The proximity here to Maremma gives maritime breezes warding against summer heat, which is especially important in as hot and dry a year as 2017. Thick woodland, olive groves and wild scrubs surround the 25 hectares under vine – a rural haven of the region’s finest terroir. An ancient river system sculpted the area, and with it the complex soils in Lisini’s vineyards. Fossil laced sand, clay and iron-rich soils, paired with altitudes of 300-400 metres, all play a leading role in the unique personality of Lisini’s wines.
Rosso di Montalcino
Rosso di Montalcino is a large Tuscan DOC, to the far south of the Chianti Classico region, which has been classified since 1983.
The wines are fruity, soft, light and forward-maturing. They come from Sangiovesse vines outside the finer Brunello di Montalcino DOCG, harvested at up to 62 hl/ha, or from declassified Brunello fruit (often from young vines) in which case the yield must be the same as Brunello wines, at 55 hl/ha.
It is a high yielding, late ripening grape that performs best on well-drained calcareous soils on south-facing hillsides.
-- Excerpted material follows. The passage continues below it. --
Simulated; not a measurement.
{"series": "Adsorption of HF on the hydroxylated (100) faces of Si and Ge", "what_changes": "the share of Ge", "about": "These values are gathered from the members' own records, and the series may have further members that aren't given here. A pair of members is compared in the methods that have both. The methods disagree on it if two put it in opposite orders, each by more than any stated margin, and it's otherwise too close to tell if one is within that margin. Signs are counted likewise. A percentage is null where the mean size is within the margin. Agreement between methods doesn't show that they're right.", "quantities": [{"quantity": "adsorption energy, in eV", "methods_and_checks": ["Plane-wave PAW DFT, with one adsorbate in a periodic slab's cell. A learned potential proposed the poses, r²SCAN+rVV10 relaxed the best, and the other functionals took its lowest structure, which they relaxed again on metals and left as it was elsewhere, so another form may be lower in them. Each value is for the lowest structure found in which the adsorbate stays whole, counted from the clean slab and the free adsorbate, and is negative for binding. A member that reacted in every start has no such value, and is missing. Reactions weren't searched for and no barrier was calculated, so a member with no remark on a lower product may be only metastable too. Members can also differ in their cell, as each one's coverage shows, and unlike surfaces in their slab's thickness and in how fully they're ended."], "members": [{"member": "Si(100)-(2×1), with one OH and one H on each dimer, and every OH on the same side of the row", "note": "0.8 per nm²; hydrogen-bonded; its class is unchecked against measurements", "r²SCAN+rVV10": -0.73, "rev-vdW-DF2": -0.7, "RPBE-D3": -0.61, "HSE06-D3": -0.69, "ωB97M-V": -0.66}, {"member": "Si₀.₅Ge₀.₅(100), with OH on each dimer's Si and H on its Ge, on alternate sides of the row", "note": "0.8 per nm²; hydrogen-bonded; its class is unchecked against measurements", "r²SCAN+rVV10": -0.72, "rev-vdW-DF2": -0.67, "RPBE-D3": -0.56, "HSE06-D3": -0.66, "ωB97M-V": -0.67}, {"member": "Ge(100)-(2×1), with one OH and one H on each dimer, and every OH on the same side of the row", "note": "0.8 per nm²; hydrogen-bonded; its class is unchecked against measurements", "r²SCAN+rVV10": -0.81, "rev-vdW-DF2": -0.76, "RPBE-D3": -0.66, "HSE06-D3": -0.75, "ωB97M-V": -0.74}], "agreement": {"margin": 0.05, "all methods": {"on_each_member's_sign": {"agree": 3, "disagree": 0}, "on_each_pair's_order": {"agree": 1, "disagree": 0, "too_close_to_tell": 2}}, "rev-vdW-DF2 against r²SCAN+rVV10": {"on_each_member's_sign": {"agree": 3, "disagree": 0}, "on_each_pair's_order": {"agree": 2, "disagree": 0, "too_close_to_tell": 1}, "mean_difference": 0.0433, "mean_absolute_difference_as_percent_of_the_mean_size": 5.8, "mean_absolute_difference_in_changes_between_members_as_percent_of_their_mean_size": 22.2}, "RPBE-D3 against r²SCAN+rVV10": {"on_each_member's_sign": {"agree": 3, "disagree": 0}, "on_each_pair's_order": {"agree": 1, "disagree": 0, "too_close_to_tell": 2}, "mean_difference": 0.143, "mean_absolute_difference_as_percent_of_the_mean_size": 19.0, "mean_absolute_difference_in_changes_between_members_as_percent_of_their_mean_size": 44.4}, "HSE06-D3 against r²SCAN+rVV10": {"on_each_member's_sign": {"agree": 3, "disagree": 0}, "on_each_pair's_order": {"agree": 2, "disagree": 0, "too_close_to_tell": 1}, "mean_difference": 0.0533, "mean_absolute_difference_as_percent_of_the_mean_size": 7.1, "mean_absolute_difference_in_changes_between_members_as_percent_of_their_mean_size": 22.2}, "ωB97M-V against r²SCAN+rVV10": {"on_each_member's_sign": {"agree": 3, "disagree": 0}, "on_each_pair's_order": {"agree": 2, "disagree": 0, "too_close_to_tell": 1}, "mean_difference": 0.0633, "mean_absolute_difference_as_percent_of_the_mean_size": 8.4, "mean_absolute_difference_in_changes_between_members_as_percent_of_their_mean_size": 22.2}}}]}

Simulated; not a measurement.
{"title": "On HfF₄(100) with one added HfF₄ unit, Al(CH₃)₃ hands one CH₃ to one Hf atom, and leaves with one of the surface's halogen atoms", "sort": "barrier of a ligand exchange", "process": "A model of a step in thermal atomic layer etching. Materials and reagents are varied systematically, so this pair needn't be a known or workable etch.", "equation": "F* + Al(CH₃)₃ → CH₃* + AlF(CH₃)₂", "notation": "A star marks what is bound to the surface. Each gas is the one written molecule, though some would condense or form dimers, as those of Al and Ga do strongly.", "surface": "HfF₄(100) with one added HfF₄ unit. The reacting atom is the added Hf. It starts with 6 F as neighbours, of which 2 F are terminal. Only paths that hand the ligand to that atom were searched.", "series": [{"series": "On fluorides and fluorinated surfaces, Al(CH₃)₃ hands one CH₃ to a metal atom, and leaves with one of the surface's halogen atoms", "what_changes": "the surface", "here": "HfF₄(100) with one added HfF₄ unit"}, {"series": "On surfaces of HfF₄, Al(CH₃)₃ hands one CH₃ to a metal atom, and leaves with one of the surface's halogen atoms", "what_changes": "the face or the site", "here": "HfF₄(100) with one added HfF₄ unit"}, {"series": "On HfF₄(100) with one added HfF₄ unit, a reagent hands one CH₃ to one Hf atom, and leaves with one of the surface's halogen atoms", "what_changes": "the reagent", "here": "Al(CH₃)₃"}, {"series": "On HfF₄(100) with one added HfF₄ unit, M(CH₃)₃ hands one CH₃ to one Hf atom, and leaves with one of the surface's halogen atoms", "what_changes": "the central atom M", "here": "Al"}, {"series": "On HfF₄(100) with one added HfF₄ unit, a compound of Al hands one CH₃ to one Hf atom, and leaves with one of the surface's halogen atoms", "what_changes": "the ligands that stay", "here": "Al(CH₃)₃"}, {"series": "On HfF₄(100) with one added HfF₄ unit, Al(CH₃)₂L hands one L to one Hf atom, and leaves with one of the surface's halogen atoms", "what_changes": "the ligand L", "here": "CH₃"}, {"series": "On HfF₄(100) with one added HfF₄ unit, Al(CH₃)₃ hands one CH₃ after another to one Hf atom", "what_changes": "the number that the atom has already", "here": 0}, {"series": "On HfF₄(100) with one added HfF₄ unit, AlL₃ hands one L to one Hf atom, and leaves with one of the surface's halogen atoms", "what_changes": "the ligand L", "here": "CH₃"}], "method": {"slab": "The slab was cut from the crystal, at r²SCAN+rVV10's lattice, as a stoichiometric and nonpolar one whose ending the learned potential PET-MAD chose. Both its sides were relaxed in r²SCAN+rVV10 before its lowest atoms were held. One formula unit was then put on top, in the lowest place that the potential found, as a model of a rough surface. A search with that potential then led to a lower form of its top, which DFT confirmed and relaxed. For this record DFT relaxed all but the 54 held atoms of the slab's 165 (Hf₃₃F₁₃₂), in a periodic cell of 12.51 by 12.51 Å at 104° (1.52 nm²) that is 32.5 Å high.", "dft": "Plane-wave PAW DFT, with a cutoff of 570 eV (around which the plane waves fade out), the Γ point alone, Gaussian smearing of 0.02 eV and a dipole correction. Each gas is one molecule in a box, at the same cutoff. Structures were converged on r²SCAN+rVV10's own forces, to 0.03 eV/Å unless a doubt says otherwise, by our optimiser, in which a learned potential only chooses the next point. Each energy is then a single point with a search for lower electronic states, magnetic ones included. The values in HSE06-D3(BJ), rev-vdW-DF2, RPBE and ωB97M-V are such single points on r²SCAN+rVV10's structures, and not those methods' own minima or saddles. RPBE has no dispersion term, so can put a state that dispersion binds, as it does a large adsorbed molecule, far too high.", "search": "Paths were searched with the potential PET-MAD (PET-MAD-S 1.6, learned from r²SCAN without spin), with D3(BJ) added. From 42 choices of reacting atoms it relaxed 224 poses with the bonds half made, tried to climb from 44 of them to saddles, and drove the bonds from 20 other starts, and found 17 paths, repeats included. The choices were of these sorts: Al goes to a terminal F of the same Hf atom; Al goes to a terminal F that isn't bonded to that Hf atom; Al goes to a bridging F of the same Hf atom; Al goes to a bridging F that isn't bonded to that Hf atom. 4 of the lowest paths were then tried in DFT. The record gives one that runs downhill from the gas if there is one, and otherwise the lowest, preferring those without side reactions. Each saddle has a negative curvature in DFT, and was followed down on both sides. A lower path, or another reaction altogether, may exist. Any barrier between the gas and the path's start wasn't searched for in DFT. Where a path's products lie above its saddle, it was ranked mostly by their energy in the potential.", "zero_point_terms": "They are harmonic, from the vibrations of 15 atoms at and around the reacting bonds, with all the others held.", "warnings": "The optimiser's points go through the program's interface for dynamics, which can warn of a trajectory's energy whenever the search jumps to an unrelated structure. A real change of electronic state at a given structure shows against its single point, and is then listed as a doubt."}, "known_errors": ["This sort missed our check against the temperatures at which chlorosilanes begin to exchange Cl for F on fluoride powders, which tests only an order. Over 14 cases, the path's highest point over the free reagent in r²SCAN+rVV10 put 16 of 22 like pairs (73%) in the measured order, where the mark was 75% and chance gives 50%. No other reagent or sort of surface was tested. Si(CH₃)₄, which doesn't react, lay above SiCl₄ on 5 of the 5 fluorides that have both values, where the mark was 5 of 6. No single step's measured barrier was found.", "A search with twice the effort and another seed led DFT to a highest saddle or a product over 0.1 eV lower in 8 of 28 repeated cases (by up to 1.19 eV), and to another sort of outcome in 3. On bare oxides alone, it found a lower one in 4 of 7. A finer k-mesh changed 14 cases' energies by 0.003 eV on average (0.4% of their mean size), and by at most 0.01.", "Molecules and crystals passed our check of the changes between like cases, against measured or tabulated enthalpies, which include the vibrations that these energies lack. r²SCAN+rVV10's mean errors, with their shares of the enthalpies' mean size, were 0.17 eV (5%) for 19 sublimations of halides, 0.10 eV (9%) for 13 gaseous dimers and adducts, 0.31 eV (33%) for 9 gas reactions that each exchange two to four F for Cl (half of it from InF₃ alone) and 0.33 eV (35%) for 4 reactions that form gaseous acetylacetonates. In the first two groups its values mostly lie above the enthalpies. On r²SCAN+rVV10's structures the four shares were 4, 8, 50 and 52% in HSE06-D3(BJ); 11, 10, 39 and 46% in rev-vdW-DF2; 43, 42, 41 and 53% in RPBE; 4, 5, 35 and 24% in ωB97M-V.", "Energies are electronic ones, extrapolated to no smearing, with no zero-point, thermal or entropy terms and no spin–orbit coupling. They hold for this slab and coverage, and the slab's size wasn't varied for this case.", "Bound states in which the gas has reacted weren't searched for, so a largest rise can be too low. In 20 of 246 exchanges DFT happened on a deeper bound state that raises it by 0.1 to 0.6 eV (5 to 56% of the higher value)."], "doubts": ["Some of these results are doubtful; see the notes after them."], "reacting_bonds": {"site_and_mechanism": "Al goes to a bridging F of the same Hf atom", "bonds_to_form": ["C175–Hf161", "Al166–F164"], "bonds_to_break": ["Al166–C175"], "bonds_free_to_break_or_stay": ["F164–Hf161"]}, "outcome": "One saddle was found on the path. The step's largest rise is from the path's end to the products apart.", "values": [{"quantity": "barrier", "definition": "The energy of the saddle less that of the path's start.", "eV": {"r²SCAN+rVV10": 0.61, "HSE06-D3(BJ)": 0.59, "rev-vdW-DF2": 0.51, "RPBE": 0.56, "ωB97M-V": 0.53}, "agreement": "The slab's 4 methods with dispersion span 0.10 eV, or 16% of r²SCAN+rVV10's value.", "zero_point_term_to_add_eV": {"r²SCAN+rVV10": -0.04}}, {"quantity": "saddle's energy from the gas", "definition": "The energy of the saddle less that of the reactants apart. It's negative where the saddle lies below the gas's level.", "eV": {"r²SCAN+rVV10": -0.87, "HSE06-D3(BJ)": -0.85, "rev-vdW-DF2": -0.67, "RPBE": 0.14, "ωB97M-V": -0.87}, "agreement": "The slab's 4 methods with dispersion agree on the sign, and span 0.20 eV, or 23% of r²SCAN+rVV10's value. RPBE, without dispersion, has the opposite sign to r²SCAN+rVV10.", "zero_point_term_to_add_eV": {"r²SCAN+rVV10": 0.01}}, {"quantity": "reverse barrier", "definition": "The energy of the saddle less that of the path's end.", "eV": {"r²SCAN+rVV10": 0.89, "HSE06-D3(BJ)": 0.99, "rev-vdW-DF2": 0.91, "RPBE": 1.11, "ωB97M-V": 0.87}, "agreement": "The slab's 4 methods with dispersion span 0.12 eV, or 13% of r²SCAN+rVV10's value.", "zero_point_term_to_add_eV": {"r²SCAN+rVV10": 0.02}}, {"quantity": "largest rise", "definition": "Each method's own largest rise from one state to a later one, between the reactants and the products, among the states that it calculated. In r²SCAN+rVV10 it's from the path's end to the products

For years it was blighted by poor clonal selection and massive overcropping - however since the 1980s the quality of Sangiovese-based wines has rocketed upwards and they are now some of the most sought after in the world.
It produces wines with pronounced tannins and acidity, though not always with great depth of colour, and its character can vary from farmyard/leather nuances through to essence of red cherries and plums. In the 1960s the advent of Super Tuscans saw bottlings of 100% Sangiovese wines, as well as the introduction of Sangiovese/Cabernet Sauvignon blends, the most famous being Tignanello.